Sunday, August 8, 2010

Knits amid warring hummingbirds

I knit. Not spectacularly, but I can putter my way through simplistic projects. I'm not picky about fibers or about notions. My current small work of mild wonder, this HipToBeSquare blanket (from ravelry), is cast with synthetic baby soft yarn on my thrift store scavenged aluminum needles, the blue rubbing away on the tips.



Knitting gives me fantastic feelings of warm fuzziness, and not just from petting all that delicious yarn. It feeds my artistically driven need to create, watching lovely patterns emerge from my clumsy old hands. Not that my creations are flawless; far from. But even with the missteps along the way, the beauty of the pattern shows through in the end.



There is also a meditative stillness in the act of knitting that is hard for me to experience in any other way.

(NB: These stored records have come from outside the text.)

Calculations on a (100)-oriented surface of Rh$_{5}$Bi$_{8}$ (space group P$\bar{1}$) with DFT (r2SCAN) yield a non-dissociative CH$_{4}$ adsorption energy with the r2SCAN functional of -0.32 eV.
With DFT (r2SCAN), we obtain for PbZrO4 (space group I41/a) a bulk modulus K of 172 GPa.
With DFT (r2SCAN), we obtain for the (105) Ni2NdGe2 surface (space group I4/mmm) (treated as non-magnetic) a work function Φ of 3.74 eV.
Calculations on the (10-1) surface of La7BiAuTa7O32 (space group P1) with DFT (r2SCAN) (remark: may be polar) yield a surface energy of 1.19 J m⁻².
With r²SCAN+rVV10, we obtain for Zn2Sb6Te4Se5S2 (space group P-3m1) a V/N of 27.6 A^3/atom.
Calculations on Li6MnO4 (space group P42/nmc) with r²SCAN+U yield a bulk modulus K of 90 GPa.
With evGW0, we obtain for Ba3SrGa2Sb2O12 (space group Pn-3m) a calculated energy gap of 3.03 eV.
With r²SCAN+rVV10, we obtain for KLiAgSbS$_{4}$ (space group P3$_{1}$) a calculated energy gap of 1.94 eV.
Calculations on a (110)-oriented surface of Ac$_{3}$GeN (space group Pm$\bar{3}$m) with DFT (r2SCAN) yield a surface energy of 0.77 J m⁻².
With hybrid DFT (HSE06), we obtain for SrLaMnAlO$_{6}$ (space group P4/nmm) a calculated minimum direct band gap of 3.27 eV.
With vdW-DF-cx, we obtain for TiTe$_{3}$ (space group P2$_{1}$/m) a heat of formation of -0.53 eV atom⁻¹.
With DFT (r2SCAN), we obtain for 2H-BaNiO3 (space group P63/mmc) a shear modulus G of 29.4 GPa and an elastic modulus (E) of 80.3 GPa.
Calculations on Cs2CuVSe4 (space group Fddd) with r²SCAN+rVV10 yield a heat of formation of -1.11 eV atom⁻¹.
With r²SCAN+rVV10, we obtain for BaSr2Ge4Se (space group I4/mcm) a heat of formation of -1.05 eV atom⁻¹.
With hybrid DFT (HSE06), we obtain for TlGaTe2 (space group I4/mcm) a calculated energy gap of 0.92 eV. In the lab, it shows a band gap of 0.84 eV (thermal gap from electrical transport).
Calculations on ZnAlPS (space group Pna2$_{1}$) with DFT (r2SCAN) yield a shear modulus G of 41 GPa and an elastic modulus (E) of 105 GPa.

{"compound": "monoclinic AlIn₄PAs₄", "space_group": "Cm", "system": "ε_biax = -1% in the (010) plane", "method": "GGA-PBEsol", "cell volume per atom [Å^3/atom]": 26.1}
{"compound": "PbHgSeTe", "space_group": "Pmm2", "method": "PBEsol+D3(BJ)", "cell volume per atom [Å^3/atom]": 36.2}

First-principles data

Compound; Symmetry; Functional; Remark; Excess enthalpy over a mechanical mixture of R-3 AgSCO3F3 and R-3 CuSCO3F3 [meV/atom]
CuAgS2C2O6F6; R3; r2SCAN+D3(BJ); doubtful: the cell and its end members may not have kept one structure; 2.033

## 2×1-reconstructed silicon (100) surface with each dimer capped by one OH and one H, every OH at the same end along the row, reaction O-H* + SiCl4 → O-SiCl3* + HCl (first ligand exchange), simulation cell of area 1.18 nm²
HSE06-D3(BJ)//r2SCAN+rVV10 results
remark: its k-points omit Γ, so the gap may be too wide
lowest unoccupied level of the slab (after the step, with any gaseous product gone, relative to vacuum): -3.45 eV

## H-covered Ge(111) with one adatom bound to each topmost Ge, etch step (*Ge)GeHCl2 + HF(g) → *GeH + GeHCl2F(g) (HF breaking the last Ge-Ge back bond), in-plane cell area of 1.25 nm²
HSE06-D3(BJ)//r2SCAN+rVV10 results
remark: its k-points omit Γ, so the gap may be too wide
lowest unoccupied level of the slab (after the step, with any gaseous product gone, relative to vacuum): -3.06 eV

## amorphous SiO₂ surface with 4.1 OH groups per square nanometer, reaction O-H* + SiH2Me2 → O-SiHMe2* + H2 (first ligand exchange), simulation cell of area 1.45 nm²
HSE06-D3(BJ)//r2SCAN+rVV10 results
remark: one patch of a glass that a learned potential made
lowest unoccupied level of the slab (after the step, with any gaseous product gone, relative to vacuum): -1.54 eV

Simulation summary

compound & space group & case & method & remark & V/N [Å^3/atom] & measured \\
\hline
Sr2STe & P4/mmm & - & PBEsol & - & 31.6 & - \\
SrMoO4 & R-3m & - & N12 & - & 11.9 & SrMoO4 (I41/a): volume 14.71 Å³/atom (diffraction) \\
zinc-blende SrO & - & - & PBEsol & - & 21.2 & SrO (Fm-3m): volume 17.19 Å³/atom (298 K, diffraction) \\
Ba4SSe3 & Pmmm & - & rMS-RPBEl & - & 36.8 & - \\
BaRh2O6 & P-31m & - & MS1 & - & 14.9 & - \\
Cd4SSe2Te & P2/m & - & HSE06 & - & 23.6 & - \\
Al4N3P & Pm & +3% biaxial strain in the (001) plane & TPSS & - & 13.1 & - \\
GaAlAs2 & Pmn21 & - & PBEsol & - & 22.7 & - \\
La4Ga2Si3Ge3 & C2 & - & r²SCAN & - & 23.0 & - \\
TiSiC2 & P-4m2 & +0.8% uniaxial strain along [100] & SCAN+rVV10 & - & 11.7 & - \\
TaVNbRu & P4mm & - & HSEsol & - & 15.2 & - \\
HfTaW & Imma & - & r2SCAN+SOC & - & 18.9 & - \\
Ba2AgCu & R3m & -3% biaxial strain in the (11-20) plane & r2SCAN+rVV10+SOC & - & 36.4 & - \\
TiP-type ZrAs & P63/mmc & started as P63/mmc & r²SCAN & - & 20.5 & volume 20.16 Å³/atom (diffraction) \\
Co2Ge & Fm-3m & - & r²SCAN & doubtful & 13.0 & - \\
Ba3CaO4 & Pm-3m & - & r²SCAN & - & 19.8 & - \\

Simulation summary

PET-MAD-S 1.6 (machine-learned potential) predicts that NbTaK$_{2}$O$_{6}$ (space group P4/mmm, tetragonal) ((110) biaxial strain, ε = -0.5%) has a strain energy of 0.703 meV per atom and a mean biaxial stress (tension positive) of -1.767 GPa.

MACE-MPA-0 (machine-learned potential) predicts that GaInCu$_{2}$O$_{4}$ (space group P$\bar{3}$m1, trigonal) (uniaxially strained by -1.2% along [1$\bar{1}$00]) (remark: without LO-TO splitting) has a highest-frequency Γ mode without LO–TO splitting of 659 cm^-1.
{"compound": "orthorhombic Fe3Co2Ni", "space_group": "Cmmm, no. 65", "system": "(100) face, 3.9 Å thin film", "method": "MACE-MPA-0 (machine-learned potential)", "surface energy [J m-2]": 2.07}
{"compound": "B2 VMn", "system": "(110) face, 6.1 Å thin film", "method": "MACE-MPA-0 (machine-learned potential)", "surface energy [J m-2]": 2.64}
{"compound": "hexagonal VWN2", "space_group": "P-6m2, no. 187", "system": "(11-20) face, 7.1 Å thin film", "method": "PET-MAD-S 1.6 (machine-learned potential)", "surface energy [J m-2]": 2.89}
{"compound": "L12 AuAg3", "system": "(111) face, 4.7 Å thin film", "method": "LDA (VWN)", "remark": "doubtful: it includes the strain energy of another functional's geometry", "surface energy [J m-2]": 1.20}
{"compound": "tetragonal WMnAs", "space_group": "P4/nmm, no. 129", "system": "(100) face, 7.5 Å thin film", "method": "DFT-PBE", "remark": "doubtful", "surface energy [J m-2]": 1.77}
{"compound": "ThCr2Si2-type BaPd2As2", "space_group": "I4/mmm, no. 139", "system": "(100) face, 9.0 Å thin film", "method": "PW91", "remark": "doubtful: it includes the strain energy of another functional's geometry", "surface energy [J m-2]": 0.71}
{"compound": "rhombohedral MgSiN2", "space_group": "R-3m, no. 166", "system": "(11-20) face, 7.1 Å thin film", "method": "DFT-r2SCAN", "surface energy [J m-2]": 2.62}
{"compound": "rhombohedral GeC", "space_group": "R-3m, no. 166", "system": "(11-20) face, 16.3 Å thin film", "method": "DFT (LDA)", "remark": "doubtful: it includes the strain energy of another functional's geometry", "surface energy [J m-2]": 1.88}
{"compound": "zincblende AlAs", "space_group": "F-43m, no. 216", "system": "(110) face, 10.1 Å thin film", "method": "PW91", "remark": "doubtful: it includes the strain energy of another functional's geometry", "surface energy [J m-2]": 0.73}
{"compound": "BaTaS3", "space_group": "P63/mmc", "system": "(10-10) surface, 6.0 Å film", "method": "PET-OMat-S (machine-learned potential)", "surface energy [J m-2]": 0.19}
{"compound": "orthorhombic CoNi2Al2", "space_group": "Imm2, no. 44", "system": "(010) face, 3.5 Å thin film", "method": "SevenNet-0 (machine-learned potential)", "surface energy [J m-2]": 2.04}
{"compound": "hexagonal CdS", "system": "(11-20) face, 6.2 Å thin film", "method": "PET-MAD-S 1.6 (machine-learned potential)", "surface energy [J m-2]": 0.46}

GaIn2N4Sc in Pmn2_1 / DFT-r2SCAN / calculated E_gap: 1.98 eV
Ag2TeF6 in P42/mnm / r2SCAN+rVV10 / formation energy from the elements: -1.70 eV per atom
Al5Mo7N14 in Cmcm / DFT-PBEsol / mass density: 6.75 g/cc / signed distance to the hull of all other phases (positive above): 7 meV per atom / DOS(EF): 0.14 per eV per atom
Ba8LaO27Ta6Zn3 in P-31m / DFT-r2SCAN / formation energy from the elements: -3.09 eV per atom
NbO4Si in I4_1/amd, neutral vacant oxygen site (Va_{O}) / DFT-r2SCAN / vacancy-induced Δμ_tot: 0.00 μB
α-Al4C4Si / derived from HSE06, and from the study of doping limits (r2SCAN, against HSE06's band edges) / Fermi energy range ΔEF between the two doping limits: -0.09 eV
CdHg2S2Se in Imm2 / DFT-HSE06 / V/N: 26.9 Å³ per atom
Cu2In2Li2NaS10Tl3 in C2 / DFT-r2SCAN / mass density: 4.70 g/cc / signed distance to the hull of all other phases (positive above): 27 meV per atom / E_coh: 3.32 eV per atom
AlMg2NaTe4 in P-42m / DFT-HSE06 / calculated E_gap: 2.44 eV
K2Nb6P3S6 in P-62m / DFT-r2SCAN / modulus of elasticity in shear: 43 GPa / Young's modulus of elasticity: 108 GPa
Be2Si2As3P in C2 / DFT-HSE06 / calculated E_gap: 1.60 eV
potassium fluoride in Fm-3m / DFT-r2SCAN / ⟨γ⟩_Wulff: 0.23 J/m^2 / fraction of the Wulff shape covered by the predominant {hkl} family: 100 % / particle flatness (Wulff model): 1 / elongation of the Wulff shape: 1 / ECS sphericity: 0.81 / formation energy of a 5 nm nanoparticle: -2.900 eV per atom
Cd4O14SbTa3 (10-11) in R-3m / DFT-r2SCAN (remark: may be polar) / E_surf: 1.45 J/m^2
Bi6Hf2O18Rb7Sc in P-31m / DFT-r2SCAN / magnetization M: 0.00 Bohr magnetons per atom
MnTiO4 in P2/c / r2SCAN+U / B0: 228 GPa
B8Ba23HgO24Sb8 (010) in Cm / DFT-r2SCAN (remark: perhaps lowered by a distortion) / E_surf: 0.63 J/m^2
h-BN in P63/mmc / DFT-HSE06 / calculated smallest valence-to-conduction band separation at the same k-point: 6.06 eV; vs experiment: BN (hexagonal (layered), P63/mmc): smallest direct gap = 6.42 eV (film, 300 K, photocurrent excitation spectroscopy)
Hf5TiC6 in C2/m, (131) surface / DFT-r2SCAN (remark: on (131), with the saddle 0.04 eV below the gas) / r2SCAN activation energy for NH3 dissociation from the gas phase: 0.00 eV
Sc2TeSe2 in R-3m, (0001) surface / r2SCAN+rVV10 / ionization potential (IP): 6.01 eV
LiFe2Ir4Ga in I41/amd / DFT-r2SCAN / largest site-resolved magnetic moment: 3.35 μB / magnetic polarization J: 0.93 T / unsigned degree of spin polarisation at EF: 55 % / energy of the lowest non-ferromagnetic order relative to the ferromagnetic state: 126 meV per magnetic atom
AsBa3Cl3 in Pm-3m / DFT-HSE06 / calculated E_gap: 1.61 eV
Cu6AuGa3Al4O14 in R3 / DFT-HSE06 / calculated smallest valence-to-conduction band separation at the same k-point: 3.28 eV
O5SbV in P2_1/c / r2SCAN+U+rVV10 / magnetization M: 0.00 Bohr magnetons per atom
Nb2VC3 in P4/nmm / DFT-PBEsol / calculated E_gap: 0.00 eV
Os2SiZr (100) in Fm-3m / DFT-r2SCAN (remark: may be polar) / E_surf: 2.37 J/m^2
Be13C5N2 in Cm / DFT-r2SCAN / calculated smallest valence-to-conduction band separation at the same k-point: 1.49 eV
Lu2GeO5 in Pnnm / DFT-HSE06 / formation energy from the elements: -2.95 eV per atom
Ca5Ge10Y4 in Pm / DFT-r2SCAN / magnetization M: 0.00 Bohr magnetons per atom
K2Pb2Te3 in C2/c, (010) surface / band alignment in G0W0 (on r2SCAN's bands) (remark: about 1.2 eV less on a face of like energy) / IP (G0W0): 4.87 eV / E_vac − E_CBM (G_0W_0): 3.43 eV / depth of the G₀W₀ valence band maximum below the water oxidation level at pH 7: -0.39 eV / limiting overpotential available for splitting neutral water at the most stable facet from one-shot GW: -0.39 eV
cubic tantalum monocarbide, face: (1 1 1), rich: C / DFT-PBEsol / surface energy of the most stable (111) termination in the C-rich limit: 3.38 J/m^2 / work function of the most stable (111) termination in the C-rich limit: 4.80 eV
B2GeTa2 (001) in Pmmn / DFT-r2SCAN / work function: 4.32 eV
As2O6Pb (10-12) in P-31m / DFT-r2SCAN / E_surf: 0.58 J/m^2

My mind is an insistent multitask-er, nearly always fretting over bills not yet due and highly unlikely catastrophes on the horizon. As I sit and work at knitting, counting away the stitches and rows, my mind is often able to let go of things. My other creative outlets give me no such relief; they often make me think too much. Knitting provides a much needed release of thought, the dialogue of my mind ceasing, or slowing down to a dull murmur."When walking, walk. When eating, eat." When knitting, knit.